Your assignment ▸
Use the text on Australian budget measures for mining to answer these questions.
(a) How much money over five years goes to the Critical Minerals Accelerator Initiative?
(b) To how many places will the permanent migration program ceiling be lifted?
(c) What further percentage increase in mining investment does the budget forecast over the next 12 months?

Excerpt to read ▸
· · · · ·

Budget measures included $200 million over five years for the Critical Minerals Accelerator Initiative and $50.5 million over three years for a virtual National Critical Minerals Research and Development Centre which will build Australian capability in critical minerals processing, target technical bottlenecks in strategic supply chains, and drive breakthrough collaborative research.
This is in addition to the $294.2 million already committed by the government to resources and critical minerals jobs and skills through the $1.3 billion Modern Manufacturing Initiative.
These measures build on previous budget commitments including $20 million to deliver the Global Resources Strategy to improve access to key export markets; $124.5 million to fund an expanded Exploring for the Future Program to improve understanding of the nation's minerals, energy and groundwater resource potential; and $100 million to extend the Junior Minerals Exploration Incentive.
"Australia is responding to global demand for gas and critical minerals with our large reserves, technical expertise and a track record as a reliable and responsible supplier," Pitt said.
"We have the potential to do so much more and we are taking action to ensure Australia's critical minerals sector goes from strength to strength."
Industry groups also welcomed the investments in skills and infrastructure.
"The mining industry can expect to be a beneficiary of the government's focus on boosting skills, with a $3.7 billion increase in funding under a new National Skills Agreement which could deliver an additional 800,000 training places," Association of Mining and Exploration Companies CEO Warren Pearce said.
"This builds on the $2.8 billion over 5 years from 2021-22 to upskill apprentices.
"Importantly, the permanent migration program ceiling will be lifted to 160,000 places, with the skilled stream increasing to 109,900, up some 30,000 places. This will assist the mining industry to attract desperately needed overseas skilled workers to support new project development and continued growth."
Chamber of Minerals and Energy of WA director of policy and advocacy Rob Carruthers said a range of initiatives would benefit the mining sector.
"These include a $1.5 billion investment in the Pilbara that will feature increased mineral processing and a strong focus on investment to create a ‘next generation export hub', with an emphasis on low emissions technologies, including renewable energy hydrogen, ammonia, and carbon capture and storage," he said.
Carruthers noted the initiatives would capitalise on the $127 billion of projects currently in the WA resources pipeline, as well as growing and diversifying Australia's resource exports.
"It's telling that the budget forecasts a further 10% increase in mining investment over the next 12 months," he said.

· · · · ·

Information provided ▸
DFT results

Compound, Case, Functional, Remark, Result
amorphous SiO2 with 4.1 OH per nm², "reaction O-[C3H9Si]* + Mo(NMe2)4 → O-Mo(NMe2)3* + [C3H9Si]NMe2 (Mo(NMe2)4 = tetrakis(dimethylamido)molybdenum) at a full inhibitor layer of (dimethylamino)trimethylsilane (bound by SiMe3(NMe2) + H* → SiC3H9* + C2H7N; 2.8 per nm²), less one molecule per cell,, 1.45 nm² cell", rev-vdW-DF2//r2SCAN+rVV10, not checked against measurements; one patch of a glass that a learned potential made; the separated products may be too high; the slab has a lower form, E(separated products) − E(separated reactants) 0.42 eV
amorphous InGaZnO4 with 6.9 OH per nm², "reaction O-Ta(NMe2)4* + H2O → O-Ta(NMe2)3(OH)* + HNMe2 (co-reactant's ligand exchange; following O-H* + Ta(NMe2)5 → O-Ta(NMe2)4* + HNMe2; the grafted Ta is bonded to two O of the surface), 1.16 nm² cell", HSE06-D3(BJ)//r2SCAN+rVV10, not checked against measurements; one patch of a glass that a learned potential made, "adsorption energy of the reactant before it reacts (negative values mean binding) -0.87 eV; E(separated products) − E(separated reactants) -0.67 eV; reaction energy ΔE, separated reactants → adsorbed products (before desorption) -0.92 eV; product desorption energy 0.25 eV"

· · · · ·

Problem solution ▸
(a) $200 million
(b) 160,000 places
(c) 10%